Status: abgeschlossen
Betreuer: Horst Hellbrück , Manfred Constapel
Student: Yuefeng Liu


Industry 4.0 applications become more and more important. Real-time data acquisition allows the construction of digital representation of real production lines. These representations ("digital twins") create great opportunities for process management and optimization. To achieve that, the system needs to be able to accurately pinpoint the location of goods, tools and production parts. Research and practice show that localization systems can be realized with a high degree of accuracy by using Ultra-Wide-Band (UWB) technology. Anchors (transmitters) are placed all over the production line, all moveable objects can be equipped with or become a tag (receiver). Thus, a tag provides its position within the production line using distance measurements from several anchors. For this, positions of all anchors need to be known in advance. The determination of the precise positions of anchors in an unknown production line can be treated as a problem of SLAM (simultaneous localization and mapping).


Consider a randomly placed robot (e.g. Roomba) equipped and connected to a UWB tag, is placed at an unknown position and unknown environment (the production line). The robot will (randomly) walk around the environment, in order to capture the positions of arbitrarily placed UWB anchors via distance measurements. The goal is to simultaneously create a map and estimate the own position and pose with noisy odometry readings. This requires prior knowledge of anchor positions. Due to non-perfect pose estimations, the anchor positions become inaccurate over time. On the one hand, the mutual aim of SLAM is to provide reliable pose estimation, on the other hand accurate anchor localization.
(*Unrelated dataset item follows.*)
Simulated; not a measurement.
{"formula": "La3SnO6", "space_group": "R-3", "property": "Seebeck coefficient against doping and temperature", "of": {"carriers": "electrons"}, "method": {"name": "Boltzmann equation at a constant relaxation time, on r²SCAN's bands with spin–orbit coupling", "program": "The DFT code and BoltzTraP2 26.3.1", "known_error": "In our only tests with gaps over 1 eV in r²SCAN, on three oxides and TiCoSb, whose gaps reach 2.2 eV, it fell short of all 14 measured coefficients, typically by a third."}, "notes": ["BoltzTraP2 interpolated the bands from 66 k-points that symmetry leaves distinct, and misses further points near the edges by about 1 meV.", "Each mass is that of one parabolic band with as many electrons and the same conductivity or Seebeck coefficient.", "The values without an axis are for grains of all orientations side by side.", "While one sign of carrier conducts, the coefficient depends on how the relaxation time changes with energy, and not on its length. The second set of values has scattering in proportion to the density of states, which in doped crystals missed measurements by more, nearly always falling short, and sometimes had the wrong sign.", "The highest power factor is sought among the dopings of 10¹⁷ to 10²¹ per cm³ that give the coefficient the carriers' own sign, and leave the Fermi level within 0.5 eV of the gap.", "Doping only moves the Fermi level in the static crystal's bands, which is crude at 10²¹ per cm³. Phonon drag and polarons are left out, and whether the crystal can be so doped or so heated isn't calculated.", "The remaining notes are on the crystal's structure and ground state.", "The gap in r²SCAN is typically 20 to 30% too narrow, by our tests."], "structure": {"cell": {"a": 10.299, "c": 11.44}, "sites": [["La", "18f", 0.0394, 0.2662, 0.203], ["Sn", "3a", 0, 0, 0], ["Sn", "3b", 0, 0, 0.5], ["O", "18f", 0.0274, 0.1756, 0.8899], ["O", "18f", 0.0363, 0.2359, 0.4068]], "relaxed_in": "r²SCAN", "starting_structure": "a calculated one from the Alexandria database"}, "values": {"net_doping_per_cm3": [1e+18, 1e+19, 1e+20, 1e+21], "seebeck_coefficient_microvolt_per_K": {"300 K": [-704, -506, -307, -99], "600 K": [-726, -528, -328, -117], "900 K": [-737, -539, -339, -128]}, "seebeck_coefficient_with_scattering_by_density_of_states_microvolt_per_K": {"300 K": [-682, -484, -285, -81], "600 K": [-720, -522, -322, -116], "900 K": [-779, -581, -383, -197]}, "seebeck_coefficient_by_axis_microvolt_per_K": {"a": {"300 K": [-699, -500, -301, -93], "600 K": [-722, -524, -324, -113], "900 K": [-737, -539, -340, -131]}, "c": {"300 K": [-706, -508, -308, -101], "600 K": [-728, -529, -330, -118], "900 K": [-737, -538, -339, -128]}}, "conductivity_over_relaxation_time_1e18_per_ohm_m_s": {"300 K": [0.0061, 0.061, 0.6, 4.9], "600 K": [0.0036, 0.035, 0.35, 2.8], "900 K": [0.0024, 0.024, 0.24, 1.9]}, "conductivity_over_relaxation_time_by_axis_1e18_per_ohm_m_s": {"a": {"300 K": [0.0021, 0.021, 0.21, 1.6], "600 K": [0.0012, 0.012, 0.12, 0.92], "900 K": [0.00079, 0.0079, 0.078, 0.63]}, "c": {"300 K": [0.014, 0.14, 1.4, 11], "600 K": [0.0083, 0.083, 0.81, 6.6], "900 K": [0.0056, 0.056, 0.55, 4.5]}}, "fermi_level_above_the_conduction_band_bottom_eV": {"300 K": [-0.17, -0.11, -0.04, 0.03], "600 K": [-0.38, -0.26, -0.14, 0.0], "900 K": [-0.59, -0.42, -0.24, -0.04]}, "conductivity_mass_in_electron_masses": {"300 K": [4.6, 4.6, 4.7, 5.8], "600 K": [7.9, 8.0, 8.1, 10], "900 K": [12, 12, 12, 15]}, "seebeck_mass_in_electron_masses": {"300 K": [5.1, 5.1, 5.0, 3.6], "600 K": [3.0, 3.0, 3.0, 2.2], "900 K": [2.2, 2.2, 2.1, 1.6]}, "highest_power_factor_over_relaxation_time_1e10_W_per_m_K2_s": {"300 K": 7.7, "600 K": 5.5, "900 K": 4.1}, "doping_at_that_power_factor_per_cm3": {"300 K": 4e+20, "600 K": 4e+20, "900 K": 4e+20}, "seebeck_coefficient_at_that_power_factor_microvolt_per_K": {"300 K": -195, "600 K": -205, "900 K": -206}, "gap_of_these_bands_eV": 2.56}, "ground_state": {"method": "r²SCAN", "program": "dft", "energy_above_hull_meV_per_atom": 104, "magnetic_order": "none"}, "notes_on_the_results": {"notes": ["The bands have a gap of 2.56 eV, against a gap of 2.57 eV without spin–orbit coupling. r²SCAN puts empty f bands too low and filled ones too high, so these results would be unreliable if the narrow f bands of La lay near a band edge, which this calculation doesn't tell.", "Within 0.3 eV of their bottom, the conduction bands have minima at a point near k = (0, 0.02, 0.43) (2 valleys). Here k is in the reciprocal axes of the conventional cell. Valleys with a barrier of under 15 meV between them count as one."]}, "run_times": {"this_property": ["r²SCAN+SOC single point with band energies, 2 runs (20 atoms, 32 k-points): 26 s (bands at 26 k-points) and 60 s (bands at 80 k-points) on 16 vCPUs (AMD EPYC).", "BoltzTraP2, band interpolation and Boltzmann transport (20 atoms, 7 bands, 66 irreducible k-points): 5 s on 4 vCPUs (Intel Xeon).", "BoltzTraP2, band interpolation and search for valleys (20 atoms, 7 bands, 66 irreducible k-points): 3 s on 4 vCPUs (Intel Xeon).", "Together these used 23 vCPU-minutes."]}}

  • Comprehensive and well explained system design
  • Reasonably introduced models for the system dynamics
  • Systematic analysis and proper evaluation of the proposed solution


  • Development and evaluation of a solution to the previously stated SLAM problem
  • Analytical modeling of relevant system dynamics and noise (e.g. motion, odometry readings, distance measurements)
  • Simulation of the solution for a given production line with 44 anchors and an area of about 2000 square meters


  • Good programming skills in Python or an akin programming language
  • Basic knowledge about Bayesian filters (e.g. Kalman filter)
  • Good knowledge of probability theory